Saturday, February 11, 2012

We did a class for York U's Elizabeth Pentland on Tuesday. As well as all the melancholy characters like Jaques, Pericles, Hamlet and all (see last blog entry) we talked about how we piece together what can be of the songs from Twelfth Night.


Feste the Clown does most of the singing. 'O Mistress Mine', for example can be pieced together (with some judicious repeats, because the words don't all fit) from the tune in Morley's Consort Lessons and a manuscript song attributed to Thomas Campion, poet and songwriter. The words are completely different in this manuscript, copied down by John Gamble in about 1659, but the tunes a variant and the lute player would make up chords from the bass. The song 'When that I was a little tiny boy', which ends the play has a folky ballad-like tune attached to it, but that doesn't appear till a century after the play was written. That kind of a tune could have been written any time, and it's possible it's the tune used in the original production, but there's no way to know.

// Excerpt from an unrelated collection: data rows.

First-principles data

Task: estimate the HSE06+D3(BJ) result for a Sc_Zr center in 1T-ZrTe2 [P-3m1, #164] (site fraction 1/9) (remark: doubtful: it includes the strain energy of another functional's geometry).
Answer: ΔE_sub -0.40 eV

Q: What does DFT-PBEsol give for Lu substituting for Ba (6-fold site) in palmierite-type Ba3Nb2O8 [R-3m] (1 in 12)?
A: The theoretical maximum bandgap in the neighbourhood of the Fermi energy is 4.073 eV and the theoretical energy gap between occupied and unoccupied states is 0.000 eV.

Task: estimate the DFT-PBEsol result for Ge3Pb5 [Fmm2, #42].
Answer: ΔE_f 0.28 eV per atom

Task: estimate the vdW-DF result for a Zr_Sc center (next to 3 C) in Sc8C3O [R-3m, #166] (site fraction 1/16).
Answer: density of states N(E) averaged over approximately E_F ± 0.4 eV 0.697 states/eV per atom

Task: estimate the optB88-vdW+U result for a Ge_Al center in CaAlSiO4F [C2/c, #15] (site fraction 1/6).
Answer: total magnetization of the cell 0.999 Bohr magnetons and maximum local spin moment 0.370 Bohr magnetons

Q: What does DFT-PBEsol give for the (001) surface of Sn2GeSi2 [C2/m] (11.5 Å film, hydrogen-capped)?
A: The electron affinity is 3.99 eV.

Q: What does DFT-r2SCAN give for a Fe_Al center (site 1 of 2) in CaAl2O4 [P21/m, #11] (site fraction 1/8)?
A: The total magnetization of the cell is 5 Bohr magnetons and the maximum local spin moment is 3.996 Bohr magnetons.

Q: What does DFT-PBEsol give for Rh substituting for Co (site 2 of 4) in TaNb2MoCo8 [P3m1] (1 in 24) (remark: doubtful)?
A: The total magnetization of the cell is 4.954 Bohr magnetons.

Task: estimate the DFT-HSE06 result for a two-dimensional (2D) nanosheet of YGaI4 [C2/m, #12] (2-layer-thick film).
Answer: ionization potential 5.66 eV

Task: estimate the DFT-PBEsol result for TaNiB(0 0 1) surface [Cmcm, #63] (film thickness 4.6 Å).
Answer: theoretical band gap E_g 0.00 eV

Task: estimate the DFT-PBEsol result for VFe2Pt2 [C2/m, #12] (remark: doubtful).
Answer: volume 13.2 Å3/atom

Task: estimate the DFT-r2SCAN result for ordered Mg0.5Cd0.5S0.5Se0.5(11-20) surface [P3m1, #156] (film thickness 6.3 Å).
Answer: ionization potential 6.35 eV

Simulation summary

1. wolframite InTaO₄ (space group P2/c, No. 13): r2SCAN cell parameter a 4.842 Å, b-axis lattice constant 5.803 Å, lattice constant c 5.172 Å, lattice parameter β 91.32 degrees; vs measured: a = 4.832 Å (powder XRD, on the paper's own axes)
2. layered perovskite Sr₂RuO₄: r2SCAN+D3 isotropic shear modulus 79.9 GPa, tensile modulus (isotropic) 204 GPa, isotropic Poisson's ratio 0.275, c11 324 GPa, c12 64.2 GPa, c13 81.0 GPa; vs measured: shear modulus 66.79 GPa (single crystal, 295 K), C11 235 GPa (single crystal, 4 K, pulse-echo ultrasound), C12 128 GPa (single crystal, 4 K, pulse-echo ultrasound), C13 71 GPa (300 K, resonant ultrasound spectroscopy)
3. CePt2 (space group Fd-3m): LDA cell parameter a 7.596 Å; vs measured: a = 7.725 Å (C15)
4. CrF₂ (space group P2₁/c, No. 14): HSE06 formation energy from the elements -2.80 eV atom⁻¹; vs measured: formation enthalpy -778 kJ/mol (298 K)
5. Ni2NbSn (space group Fm-3m): r2SCAN+D4 formation energy from the elements -0.21 eV atom⁻¹
6. Cr₅Ge₃ (space group I4/mcm, No. 140): RPBE (remark: in its own antiferromagnetic order) total magnetic moment per atom 0.00 μ_B/atom
7. ThCr2Si2-type LaPd₂As₂: BEEF-vdW formation energy from the elements -0.86 eV atom⁻¹
8. NaBa₂Cu₃S₅ (space group C2/m, No. 12): PBE calculated direct band gap 0.88 eV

Here's the exchange between the bunch of drunks staggering out of the pub in Act 2, scene 3:


Toby. ……. Shall wee rowze the night-Owle in a Catch, that will drawe three soules out of one Weauer? Shall we do that?

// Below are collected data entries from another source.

Compound  Space group  Case  Functional  Remark  Substitution energy E_sub [eV]
CuCNS  P63mc  Re substituting for Cu, 1 in 8  DFT-HSE06  -  4.45
orthorhombic SiS2  Ibam  C substituting for S, 1 in 24  r2SCAN+D3(BJ)  -  5.00
rhombohedral Al4Zr2C5  R-3m  N-on-C substitution (N_C) (next to 5 Al), 1 of 15 replaced  DFT-r2SCAN  -  -3.35
In3GaSe3S  -  Zn-on-Ga substitution (Zn_Ga) in a sheet, 1 of 4 replaced  DFT-PBEsol  -  0.85
hexagonal W2N3  P6_3/mmc  C-on-N substitution (C_N) (3-fold site), 1 of 24 replaced  SG4  doubtful: it includes the strain energy of another functional's geometry  2.41
WMo9Ge6  C2  Nb substituting for Mo (6-fold site), 1 in 18  DFT-PBEsol  -  -0.38
rhombohedral La2Rh3Ni  R-3m  Au-on-Rh substitution (Au_Rh), 1 of 12 replaced  TM  doubtful: it includes the strain energy of another functional's geometry  0.09
orthorhombic Sr2AgCu3P4  C222  Mn-on-Cu substitution (Mn_Cu) (5-fold site), 1 of 9 replaced  BEEF-vdW  -  -0.76
tetragonal SrHfO3  I4/mcm  C-on-O substitution (C_O) (6-fold site), 1 of 18 replaced  r2SCAN+rVV10  -  9.11
tetragonal YGe2NbO8  I-4m2  Fe-on-Ge substitution (Fe_Ge) (site 1 of 2), 1 of 6 replaced  WC  doubtful: it includes the strain energy of another functional's geometry  1.46
triclinic BiTe2Br4  P-1  I-on-Te substitution (I_Te) (site 2 of 2), 1 of 8 replaced  DFT (LDA)  doubtful: it includes the strain energy of another functional's geometry  -0.17
L12 TiIr3  Pm-3m  In substituting for Ir, 1 in 24  PET-MAD-S 1.6 (machine-learned potential)  -  0.86
Y2Au3Ga4Al  C222  Zn substituting for Ga (site 3 of 3), 1 in 12  vdW-DF3-opt2  doubtful: it includes the strain energy of another functional's geometry  0.29
ε-TiO  -  Lu-on-Ti substitution (Lu_Ti) (3-fold site), 1 of 18 replaced  SOGGA  doubtful: it includes the strain energy of another functional's geometry  0.31
Ti2GaC MAX phase  -  Ir-on-Ga substitution (Ir_Ga), 1 of 8 replaced  optPBE-vdW  doubtful: it includes the strain energy of another functional's geometry  0.76
tetragonal CdHg4Te5  I-4  Sb-on-Te substitution (Sb_Te) (next to 4 Hg), 1 of 15 replaced  r2SCAN+rVV10  -  0.96
tetragonal La2Ir3AgSb4  P-4m2  Pt-on-Ir substitution (Pt_Ir) (4-fold site), 1 of 12 replaced  DFT-r2SCAN  -  -1.09
monoclinic InGa2AlP4  Pm  Zn-on-In substitution (Zn_In), 1 of 4 replaced  DFT (LDA)  doubtful: it includes the strain energy of another functional's geometry  0.43
hexagonal LaZrNi4Ga2  P-6m2  Sn-on-Ga substitution (Sn_Ga), 1 of 8 replaced  DFT-HSE06  -  0.22
TiAu9  C2/m  Cd substituting for Au (site 2 of 5), 1 in 27  GAM  doubtful: it includes the strain energy of another functional's geometry  -0.36
Ga7AlP6As2  Cmm2  Sn substituting for As, 1 in 4  DFT-r2SCAN  -  1.93
monoclinic ZrSe3  P2_1/m  Ru-on-Zr substitution (Ru_Zr), 1 of 8 replaced  r2SCAN+rVV10  -  5.17
antiperovskite Ca3SnO  Pm-3m  S-on-Sn substitution (S_Sn), 1 of 7 replaced  DFT-HSE06  doubtful: it includes the strain energy of another functional's geometry  0.92
monoclinic MgAu3Cu  C2/c  Pb-on-Mg substitution (Pb_Mg), 1 of 6 replaced  DFT-PBEsol  -  1.86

DFT results

Rb14Cu30Au15 [P4/mmm] / r²SCAN / magnetic moment: 0.00 μ_B/atom
SrAlSn [P-3m1] / r²SCAN / magnetic moment: 0.00 μ_B/atom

Simulation summary

Within rev-vdW-DF2, the reaction Ru(EtCp)(dmpd)* → Ru(dmpd)* + (EtCp)* on Ru(0001) precovered with 5.0 O per nm² (1.59 nm² cell, dmpd: 2,4-dimethylpentadienyl) (remark: this method missed its lab check on clean surfaces' barriers; the saddle is mainly another motion than the bond's breaking; the clean surface's value is doubtful) is found to have an energy of the transition state less that on the clean surface, both relative to the gas of 0.90 eV.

Within ωB97M-V//ωB97X-D3(BJ), the gas-phase dissociative electron attachment e⁻ + AuMe(CO) → Au(CO) + CH3⁻ (remark: not checked against measurements) is found to have a thermodynamic threshold energy at 0 K of 3.44 eV.

Within HSE06 on r²SCAN+rVV10 geometries, polar orthorhombic (Pca21) Hf0.5Zr0.5O2 ((001) film at +2% biaxial strain, one quasi-random Hf16Zr16O64 cell, uniform polarization reversal with oxygen crossing the cation planes, through Pbcm) is found to have a calculated band gap (at the transition state) of 5.31 eV.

Within HSE06, VWTaRu (space group F-43m) (remark: doubtful) is found to have a mean Fermi velocity ⟨v<sub>F</sub>⟩ of 3.506 10⁵ m/s.

In the lab, unstrained V (Im-3m) shows a plasma energy of 4.92 eV (from infrared Drude fit, optical) and a plasma energy of 5.29 eV (from infrared Drude fit, optical). Within AM05, bcc V (uniaxial [111] strain of +0.75%) is found to have a mean Fermi velocity ⟨v<sub>F</sub>⟩ of 4.051 10⁵ m/s, an intraband plasma frequency ω<sub>p</sub> (isotropic average) of 8.414 eV, an ω<sub>p</sub> (basal plane) of 8.405 eV, an intraband plasma frequency ω<sub>p</sub> (E ∥ c) of 8.431 eV, a product of resistivity and electron mean free path, averaged over directions of 3.370 10⁻¹⁶ Ω m² and an in-plane ρ<sub>0</sub> × λ (⊥ c) of 3.383 10⁻¹⁶ Ω m².

NbRhAl<sub>2</sub> (space group P4/mmm) was studied in HSE06 (remark: doubtful), where its mean Fermi velocity ⟨v<sub>F</sub>⟩ equals 7.118 10⁵ m/s.

AlZn<sub>3</sub> (space group R-3m) (ε<sub>biax</sub> = -1.5% in the (0001) plane) was studied in LDA (remark: doubtful), where its mean Fermi velocity ⟨v<sub>F</sub>⟩ equals 13.74 10⁵ m/s.

AgIn (space group P4/nmm) was studied in HSE03+SOC (remark: doubtful), where its mean Fermi velocity ⟨v<sub>F</sub>⟩ equals 10.40 10⁵ m/s.

AgAl<sub>3</sub> (space group Pmmm) was studied in HSEsol (remark: doubtful), where its mean Fermi velocity ⟨v<sub>F</sub>⟩ equals 12.99 10⁵ m/s.

Within rSCAN, ZrTiCuIn (space group P4mm) (remark: doubtful) is found to have a mean Fermi velocity ⟨v<sub>F</sub>⟩ of 2.655 10⁵ m/s.

YRhC2 (space group Amm2) (+1% uniaxial strain along [010]) was studied in r2SCAN (remark: doubtful), where its mean Fermi velocity ⟨v<sub>F</sub>⟩ equals 3.727 10⁵ m/s.

Mg2CuSn (space group F-43m) was studied in LDA (remark: doubtful), where its mean Fermi velocity ⟨v<sub>F</sub>⟩ equals 9.853 10⁵ m/s.

Within r2SCAN, Sr<sub>2</sub>IrZn (space group R3m) (remark: doubtful) is found to have a mean Fermi velocity ⟨v<sub>F</sub>⟩ of 4.134 10⁵ m/s.

Within LDA, hcp Ba (space group P63/mmc) (started as hcp) (remark: doubtful) is found to have a mean Fermi velocity ⟨v<sub>F</sub>⟩ of 2.804 10⁵ m/s.

HfPd (space group P4/nmm) was studied in HSE06 (remark: doubtful), where its mean Fermi velocity ⟨v<sub>F</sub>⟩ equals 3.159 10⁵ m/s.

Andrew Aguecheek: And you loue me, let's doo't: I am dogge at a Catch.

Clown. Byrlady sir, and some dogs will catch well.
An. Most certaine: Let our Catch be, Thou Knaue.

Clown. Hold thy peace, thou Knaue knight. I shall be constrain'd in't, to call thee knaue, Knight.

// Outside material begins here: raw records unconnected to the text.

First-principles data

| Compound | Symmetry | System | Theory | Remark | Result |
|---|---|---|---|---|---|
| Ag2ScNaCl6 | #146 | - | PBEsol | - | calculated bandgap energy 2.5 eV |
| Sn3Mg3Se2Te4 | #12 | +2% uniaxial strain along [001] | MACE-MPA-0 (machine-learned potential) | - | cell volume per atom 29 Å³/atom |
| Cs2TlPO4 | Imm2 | - | HSE06 | - | calculated bandgap energy 4.8 eV |
| SbAlI6 | #12 | - | rev-vdW-DF2 | - | harmonic average of the effective mass of holes over crystal directions 2.171 m₀ |
| FePt4PdSb | P4/mmm | - | r2SCAN | - | magnetization M 0.0 Bohr magnetons per atom |
| Cu3Pd4Ge | #139 | +2.4% biaxial strain in the (001) plane, other dimensions held | r2SCAN | doubtful | strain energy 16.23 meV/atom |
| Pb4SiGe3 | #25 | - | PBEsol | - | near-Fermi-level density of states (DOS, window half-width ≈ 0.2 eV) 0.466 states/eV per atom |
| CmPt2 | Fd-3m | +1% uniaxial strain along [111] | PBEsol | - | calculated bandgap energy 0.0 eV |
| SnHfTe4 | #164 | at 2 GPa | LDA | - | near-Fermi-level density of states (DOS, window half-width ≈ 0.4 eV) 0.404 states/eV per atom |
| Re8Ge | I4/mmm | - | PBEsol | - | lowest zone-center optical phonon frequency (negative if imaginary) 77.41 cm⁻¹ |
| Na2UO3 | C2/m | - | PBEsol | - | average distance from the O site to its 6 nearest neighbors 2.421 Å |
| Fe2HfYCGe2 | #8 | - | WC | - | near-Fermi-level density of states (DOS, window half-width ≈ 0.2 eV) 0.512 states/eV per atom |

Compound  Symmetry  lab value  Method  Result
GaRbF4  Pmmn  -  r2SCAN meta-GGA  volumetric mass density 4.37 g/cc; energy above the convex hull of competing phases -19 meV per atom; cohesive energy Ec 4.21 eV/atom
Al5CuMo2  P-4m2  -  r2SCAN meta-GGA  volumetric mass density 5.63 g/cc; energy above the convex hull of competing phases -18 meV per atom; cohesive energy Ec 4.50 eV/atom; N(EF) 0.05 per eV per atom
BeYCsSe3  Cmcm  -  r2SCAN meta-GGA  volumetric mass density 4.41 g/cc; cohesive energy Ec 4.36 eV/atom
AlN  Aem2  AlN (P63mc): cohesive energy = 1113 kJ/mol, or 5.768 eV per atom (heats of formation); AlN (phase not stated): density = 3.26 g/cm³ (298 K, hexagonal)  r2SCAN meta-GGA  volumetric mass density 3.08 g/cc; energy above the convex hull of competing phases 150 meV per atom; cohesive energy Ec 5.67 eV/atom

Andrew Aguecheek. 'Tis not the first time I haue constrained one to call me knaue. Begin foole: it begins, Hold thy peace.

Clown. I shall neuer begin if I hold my peace.

An. Good ifaith: Come begin.

There's enough phrases in there that are also in a round published by Thomas Ravenscroft in 1609 that we can guess that that's the one used. (Scroll down the previous entry to see the music they sang from) Considering they weren't drunk the class did an admirable job of singing the round. (Or maybe they were.)


As for 'Come away death' there's nothing surviving so you just have to find a tune that the words fit (hard to do as the text has a very charactaristic number of syllables) or make up a tune yourself.